As Italy Exits BRI, Radio Silence

Last week, Italy became the first country to pull out of the Belt and Road Initiative, as the Italian foreign ministry delivered a note to Beijing stating its intention not to renew the memorandum signed by the first Conte government in 2019.

China has not taken it well. But this time — unlike the small storm that ensued over the summer when news of the possible withdrawal surfaced — we can only read China’s displeasure in its uncharacteristic silence over Italy’s decision.

On December 7, Italian Prime Minister Georgia Meloni made the reason for her government’s decision clear. Economically, she said, the agreement had not benefitted Italy in any way. She pointed out that although the only G7 country to sign an MoU with China, Italy’s trade with the economic giant lagged far behind that of non-signatories such as France and Germany.

Officials in the Meloni administration avoided fireworks about the decision to withdraw, responding to media requests with a simple “no comment.”

Stoltezza?

Gianni Alemanno, the former mayor of Rome, called Italy’s exit from the BRI “stupidity.”

Nouvelles d’Europe (歐洲時報), or Europe Times, a Chinese-language newspaper distributed across the EU and linked to the state-run China News Service under the United Front Work Department (UFWD), featured an interview with Gianni Alemanno, the former mayor of Rome and secretary of the anti-NATO and anti-EU Movimento Indipendenza. Alemanno, who recently has been a big fan of the PRC, stated that Italy would regret the decision to exit Xi Jinping’s initiative‚ calling it “stupidity.” He also pulled the eurocentrism card, stating that the Italian government’s decision to withdraw from the BRI represented the unwillingness of the West to deepen its ties with the BRICS nations.

Meanwhile, in an interview released by FX168 (FX168财经报社), a globally directed Chinese-language outlet based in Hong Kong and focusing on Chinese finance news, former Conte government undersecretary Michele Geraci — for many, the personification of the CCP propaganda machine in Italy — stated that as a consequence of leaving the BRI, Italy will suffer great economic loss, implicitly voicing his view that following the West will only hurt Rome.

An Angry Silence

Perhaps revealingly, comments available on the popular social media platform Weibo about Italy’s exit from the BRI all seemed to date back to July and August, when news surfaced that the decision was imminent. Were social media censors also trying to save face?

Economically, said Meloni, the agreement had not benefitted Italy in any way. 

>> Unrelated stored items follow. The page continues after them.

Calculations on BaHo2ZnO5 (Pnma) with DFT-PBEsol yield an average volume per atom of 13.4 Å³ per atom. Experiment gives it a volume of 13.87 Å³/atom (diffraction).
With PBE+D3, we obtain for CsBi4Te6 (C2/m) an average volume per atom of 36.3 Å³ per atom. When CsBi4Te6 (C2/m) is measured, the volume is 36.49 Å³/atom (293 K, diffraction).
With rVV10, we obtain for perovskite RbCoF3 an average volume per atom of 14.3 Å³ per atom.
With SCAN, we obtain for CsCl-type ScRh an average volume per atom of 16.4 Å³ per atom. In experiments on it, the volume is 16.45 Å³/atom (diffraction).
With DFT (LDA), we obtain for TlTaS3 (Pnma) an average volume per atom of 21.4 Å³ per atom. In the lab, it shows a volume of 22.97 Å³/atom (diffraction).
With revPBE+D3, we obtain for geikielite (MgTiO3) (R-3) an average volume per atom of 10.2 Å³ per atom. Experimentally, MgTiO3 (R-3) has a volume of 10.25 Å³/atom (diffraction).
With PBE0, we obtain for alpha-NaVO3 an average volume per atom of 14.3 Å³ per atom. As measured, NaVO3 (Cc) has a volume of 13.74 Å³/atom (diffraction).
With DFT-HSE06, we obtain for YNi2B2C (I4/mmm) an average volume per atom of 10.6 Å³ per atom.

Computed values

C₂H₈N₂ [P2₁/c] was studied in rVV10 (remark: doubtful), where its hole conductivity effective mass (directional harmonic mean) equals 1.562 m0. Within DFT (LDA), Li₃BrI₂ [Imm2] is found to have a min. optical phonon freq. at Γ (imag. as negative) of 35.22 cm⁻¹.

According to an independent-particle absorption spectrum (r2SCAN+rVV10, shifted to HSE06's gap), Bi2O2(SeO3) [Cc, monoclinic] (gap: HSE06, wavelength: 589, thickness: 500) has an Abbe number of 21.3.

Sb2S3, sheet by r²SCAN+rVV10 => E_vac − E_CBM 5.17 eV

Computed values

compound & space group & case & theory & Fermi contact hyperfine coupling a$_{iso}$ of ¹⁷O [MHz] & oxygen-17 anisotropic hyperfine constant b, defined by A∥ = a + 2b [MHz] & electric quadrupole interaction constant eQV_zz/h of O-17 [MHz] & net spin within the atom's Voronoi cell [electrons] \\
\hline
alpha-quartz silicon dioxide & P3$_{2}$21 & germanium-carbon pair (Ge$_{\mathrm{Si}}$–C$_{\mathrm{O}}$), charge 0, spin 1, about C1 symmetry, nucleus: O with 1 Si at 1.61 Å and 1 Ge at 1.74 Å, 2.96 Å from the atom with the most spin & PBEsol on HSE06 geometries & -7.58 & -3.07 & -6.17 & 0.040 \\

The reaction online at the time is best characterized as grumpy. “Italy is a fake developed country,” wrote one user. “We don’t care about them,” wrote another. “Just wait until they see all the other countries develop, and then they will regret it!”

This time? Crickets.

As news came of Italy’s formal withdrawal from the BRI, there was also no comment from China’s state-run media. State-run media outlets, both in Chinese and English, have been notably silent over the past week, a stark contrast with the burst of related coverage in July and August, as Italy’s intention became clear — and as China’s Ministry of Foreign Affairs (MFA) and state media sought to play up BRI cooperation as “the right choice.”

Headlines at that time read:

Don’t let quitting BRI become Italy’s regret

Italy’s BRI dilemma worsens as ‘pressure from US, EU mounts

BRI helps to boost Italian exports to China

Melancholic reflections on Italy’s potential decision to leave BRI

This week, foreign language state media channels such as China Daily, CGTN and the Global Times have grown quiet about what is surely a sore subject. Searches for news about “Italy” + “Belt and Road” in Chinese turn up coverage from a wide range of overseas outlets, including the BBC, Radio Canada International, Japan’s NHK, Singapore’s Lianhe Zaobao, and Initium Media.

But from China’s state media? Radio silence.